According to the military, 1,941 people were killed in Aceh as part of these public killings alone. Then I went to the archives again. I was able to access over 3,000 pages of documents which clearly showed the military chain of command in initiating and implementing the killing. The military itself had documented the genocide. There is evidence the military ordered and coordinated the killings. There is evidence the military ordered civilians to “assist” the military in what it described as its annihilation campaign. There is also evidence that it facilitated the establishment of the death squads that carried out a large bulk of the killings.

So if Luhut is looking for evidence of what happened in 1965, I urge him to open up the Indonesian government archives as perhaps one of the starting points for that research.

FP: Do you see the past two weeks, realistically, as the beginning of a process that could ultimately evolve into the kind of reconciliation, justice, commemoration, and historical reckoning for which the human rights community has advocated?

JM: It has the potential to be that change. There are certainly factions within Indonesia that would prefer that this just went away. One of the reasons I think the symposium was able to get this far is because it was thought that “we need to put it lid on it.” But I think it’s gone beyond that. The evidence is there.

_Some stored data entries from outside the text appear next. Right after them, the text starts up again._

Relaxed structures: Pm-3m NiAl(111) on Fm-3m Cu(111)

3 cells of NiAl(111) on 7 of Cu(111), with [1-21] along [2-31]; the film is strained by −4.6% and −4.6% in the plane and +2.5% along its normal. The learned potential PET-MAD placed the film on the substrate, for up to three pairs of terminations. DFT then relaxed up to 6 Å on each side of the interface, with the rest of the substrate held and the rest of the film rigid, and the same atoms of each slab alone.

The interface (21 Al, 42 Cu and 21 Ni atoms), relaxed in r2SCAN+rVV10:
84
Lattice="-1.262 6.5574 0 -5.0479 -4.3716 0 0 0 35.84" pbc="T T F"
Cu -5.047 -1.462 6.503
Cu -2.523 -1.462 6.503
Cu -3.785 0.724 6.503
Cu -1.261 0.724 6.503
Cu -5.047 2.91 6.503
Cu -2.523 2.91 6.503
Cu -1.261 5.095 6.503
Cu -5.048 -2.92 8.531
Cu -3.786 -0.734 8.531
Cu -1.262 -0.734 8.531
Cu -5.048 1.452 8.531
Cu -2.524 1.452 8.531
Cu -3.786 3.638 8.531
Cu -1.262 3.638 8.531
Cu -3.781 -2.184 10.563
Cu -5.043 0.002 10.563
Cu -2.519 0.002 10.563
Cu -6.305 2.188 10.563
Cu -3.781 2.188 10.563
Cu -1.257 2.188 10.563
Cu -2.519 4.374 10.563
Cu -5.05 -1.453 12.623
Cu -2.536 -1.451 12.607
Cu -3.783 0.724 12.622
Cu -1.26 0.731 12.591
Cu -5.044 2.903 12.605
Cu -2.511 2.924 12.606
Cu -1.255 5.106 12.622
Cu -5.04 -2.935 14.627
Cu -1.266 -0.726 14.625
Cu -2.502 1.461 14.626
Cu -3.779 3.638 14.627
Cu -3.812 -0.741 14.701
Cu -5.016 1.426 14.699
Cu -1.245 3.67 14.698
Cu -3.805 -2.253 16.679
Cu -2.533 0.016 16.652
Cu -3.699 2.186 16.678
Cu -1.216 2.193 16.652
Cu -2.552 4.426 16.679
Cu -1.255 6.522 16.653
Cu -5.032 -0.001 17.371
Ni -2.871 -1.306 18.65
Ni -4.982 2.517 18.647
Ni -2.183 3.15 18.649
Al -5.055 -2.147 18.93
Al -3.16 1.048 18.928
Al -1.825 5.461 18.928
Ni -5.03 0 20.085
Ni -1.246 0.723 20.308
Ni -3.768 3.639 20.373
Al -2.955 -0.737 20.999
Al -5.438 2.166 20.998
Al -1.657 2.934 20.998
Ni -4.614 -2.2 21.839
Ni -3.342 1.457 21.833
Ni -2.096 5.104 21.834
Al -5.035 -0.001 22.674
Al -1.25 0.726 22.739
Al -3.773 3.641 22.76
Ni -2.946 -0.723 23.522
Ni -5.454 2.168 23.521
Ni -1.655 2.922 23.519
Al -4.617 -2.187 24.407
Al -3.355 1.456 24.407
Al -2.093 5.099 24.407
Ni -5.039 -0.002 25.252
Ni -1.253 0.727 25.252
Ni -3.777 3.641 25.252
Al -2.935 -0.731 26.089
Al -5.459 2.184 26.089
Al -1.673 2.912 26.089
Ni -4.617 -2.187 26.924
Ni -3.356 1.456 26.924
Ni -2.094 5.099 26.924
Al -5.038 0 27.829
Al -1.252 0.728 27.829
Al -3.776 3.643 27.829
Ni -2.935 -0.73 28.575
Ni -5.459 2.185 28.575
Ni -1.673 2.913 28.575
Al -4.617 -2.185 29.459
Al -3.355 1.458 29.459
Al -2.093 5.101 29.459

The strained slab of Pm-3m NiAl(111) alone (21 Al and 21 Ni atoms), relaxed in r2SCAN+rVV10:
42
Lattice="-1.262 6.5574 0 -5.0479 -4.3716 0 0 0 24" pbc="T T F"
Ni -2.918 -0.734 6.586
Ni -5.442 2.181 6.586
Ni -1.656 2.91 6.586
Al -3.338 1.452 7.15
Al -4.6 -2.191 7.15
Al -2.076 5.095 7.15
Ni -5.022 -0.005 8.023
Ni -1.236 0.724 8.023
Ni -3.76 3.638 8.023
Al -2.92 -0.733 8.925
Al -5.444 2.182 8.925
Al -1.658 2.91 8.925
Ni -4.604 -2.189 9.737
Ni -3.343 1.454 9.736
Ni -2.081 5.097 9.737
Al -5.028 -0.003 10.607
Al -1.242 0.726 10.607
Al -3.766 3.64 10.607
Ni -2.923 -0.732 11.435
Ni -5.447 2.183 11.435
Ni -1.662 2.911 11.435
Al -4.61 -2.187 12.311
Al -3.348 1.456 12.311
Al -2.086 5.098 12.311
Ni -5.032 -0.002 13.156
Ni -1.246 0.726 13.156
Ni -3.77 3.641 13.156
Al -2.928 -0.731 13.994
Al -5.452 2.183 13.994
Al -1.666 2.912 13.994
Ni -4.611 -2.188 14.828
Ni -3.349 1.455 14.828
Ni -2.087 5.098 14.828
Al -5.031 -0.001 15.733
Al -1.245 0.728 15.733
Al -3.769 3.642 15.733
Ni -2.928 -0.731 16.479
Ni -5.452 2.184 16.479
Ni -1.666 2.912 16.479
Al -4.61 -2.186 17.363
Al -3.348 1.457 17.363
Al -2.086 5.1 17.363

The interface (21 Al, 42 Cu and 21 Ni atoms), relaxed in r2SCAN+rVV10:
84
Lattice="-1.262 6.5574 0 -5.0479 -4.3716 0 0 0 35.84" pbc="T T F"
Cu -5.047 -1.462 6.54
Cu -2.523 -1.462 6.54
Cu -3.785 0.724 6.54
Cu -1.261 0.724 6.54
Cu -5.047 2.91 6.54
Cu -2.523 2.91 6.54
Cu -1.261 5.095 6.54
Cu -5.048 -2.92 8.568
Cu -3.786 -0.734 8.568
Cu -1.262 -0.734 8.568
Cu -5.048 1.452 8.568
Cu -2.524 1.452 8.568
Cu -3.786 3.638 8.568
Cu -1.262 3.638 8.568
Cu -3.781 -2.184 10.6
Cu -5.043 0.002 10.6
Cu -2.519 0.002 10.6
Cu -6.305 2.188 10.6
Cu -3.781 2.188 10.6
Cu -1.257 2.188 10.6
Cu -2.519 4.374 10.6
Cu -2.522 -1.453 12.607
Cu -5.039 -1.47 12.654
Cu -1.279 0.736 12.653
Cu -3.785 0.765 12.655
Cu -5.071 2.903 12.656
Cu -2.507 2.935 12.654
Cu -1.232 5.091 12.659
Cu -1.228 -0.755 14.623
Cu -3.766 -0.687 14.615
Cu -3.81 3.637 14.62
Cu -5.108 -2.961 14.732
Cu -2.525 1.54 14.733
Cu -1.179 3.611 14.748
Cu -5.042 1.461 14.825
Cu -3.813 -2.122 16.543
Cu -2.446 0.013 16.554
Cu -2.547 4.327 16.566
Cu -4.934 -0.01 16.921
Cu -3.794 2.289 16.913
Cu -1.316 6.509 16.925
Cu -1.246 2.208 17.43
Al -4.123 -2.958 18.678
Al -3.008 0.751 18.68
Al -1.607 4.493 18.68
Ni -3.28 2.958 19.544
Ni -4.612 -0.744 19.556
Ni -0.841 0.074 19.552
Al -2.493 -1.424 20.32
Al -5.016 1.493 20.333
Al -1.232 2.22 20.341
Ni -4.173 -2.878 21.16
Ni -2.913 0.76 21.159
Ni -1.653 4.408 21.158
Al -4.601 -0.697 22.048
Al -0.817 0.039 22.048
Al -3.332 2.951 22.046
Ni -5.022 1.495 22.845
Ni -2.498 -1.422 22.864
Ni -1.235 2.221 22.89
Al -4.178 -2.881 23.733
Al -2.924 0.764 23.732
Al -1.656 4.413 23.732
Ni -4.605 -0.691 24.594
Ni -0.819 0.037 24.594
Ni -3.343 2.952 24.594
Al -2.501 -1.419 25.445
Al -5.025 1.495 25.445
Al -1.239 2.224 25.445
Ni -4.184 -2.877 26.271
Ni -2.922 0.766 26.271
Ni -1.66 4.409 26.271
Al -4.605 -0.691 27.101
Al -0.819 0.038 27.101
Al -3.343 2.952 27.101
Ni -2.502 -1.42 27.972
Ni -5.026 1.495 27.972
Ni -1.24 2.223 27.972
Al -4.184 -2.877 28.854
Al -2.922 0.766 28.854
Al -1.66 4.409 28.854
Ni -4.604 -0.692 29.433
Ni -0.819 0.037 29.433
Ni -3.342 2.951 29.433

The strained slab of Pm-3m NiAl(111) alone (21 Al and 21 Ni atoms), relaxed in r2SCAN+rVV10:
42
Lattice="-1.262 6.5574 0 -5.0479 -4.3716 0 0 0 24" pbc="T T F"
Al -4.162 -2.875 6.563
Al -2.9 0.768 6.563
Al -1.638 4.41 6.563
Ni -4.582 -0.69 7.486
Ni -0.796 0.039 7.486
Ni -3.32 2.953 7.486
Al -2.48 -1.418 8.217
Al -5.003 1.496 8.217
Al -1.218 2.225 8.218
Ni -4.161 -2.876 9.091
Ni -2.899 0.767 9.091
Ni -1.637 4.41 9.091
Al -4.586 -0.689 9.974
Al -0.8 0.04 9.974
Al -3.324 2.954 9.974
Ni -2.485 -1.417 10.798
Ni -5.008 1.498 10.798
Ni -1.222 2.226 10.799
Al -4.169 -2.873 11.657
Al -2.907 0.77 11.657
Al -1.645 4.413 11.657
Ni -4.593 -0.687 12.523
Ni -0.807 0.042 12.523
Ni -3.331 2.956 12.523
Al -2.489 -1.415 13.374
Al -5.013 1.5 13.374
Al -1.227 2.228 13.374
Ni -4.172 -2.872 14.2
Ni -2.91 0.771 14.2
Ni -1.648 4.414 14.2
Al -4.593 -0.686 15.03
Al -0.807 0.043 15.03
Al -3.331 2.957 15.03
Ni -2.49 -1.415 15.902
Ni -5.014 1.499 15.902
Ni -1.228 2.228 15.902
Al -4.172 -2.872 16.783
Al -2.91 0.771 16.783
Al -1.648 4.414 16.783
Ni -4.592 -0.687 17.363
Ni -0.806 0.041 17.363
Ni -3.33 2.956 17.363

FP: Why do some in the government still seem to think that this narrative of limited evidence can withstand scrutiny?

JM: Because that’s been the party line for 50 years. This was not just an attempt to murder members of a political party. This was an attempt to stop the democratic process in Indonesia. Anyone who spoke out could become a victim. There was severe repression in Indonesia, not just at the time of the genocide, but for the entire length of the Suharto regime. The official narrative was part of the regime’s legitimacy, but it’s now being pressed up against the new realities of a democratic society in Indonesia, and the people’s desire to uncover this truth.

FP: What developments do you expect to see in the next few weeks or months, as the government’s new resolve goes from words to action?

JM: Kontras, which is a human rights organization in Indonesia that’s very active in documenting what happened in 1965, has said that it has evidence of 16 mass grave sites that it can take Luhut to. But they do not want to release this information until there is some sort of legal guarantee, not only for the safety of the people involved, but that this is an official investigation. The problem is: If we start digging up mass graves without some sort of legal basis, by presidential decree or in some other form, the evidence that is found could be compromised. It’s important that this is done in a formal way, that this is the government taking responsibility for what happened.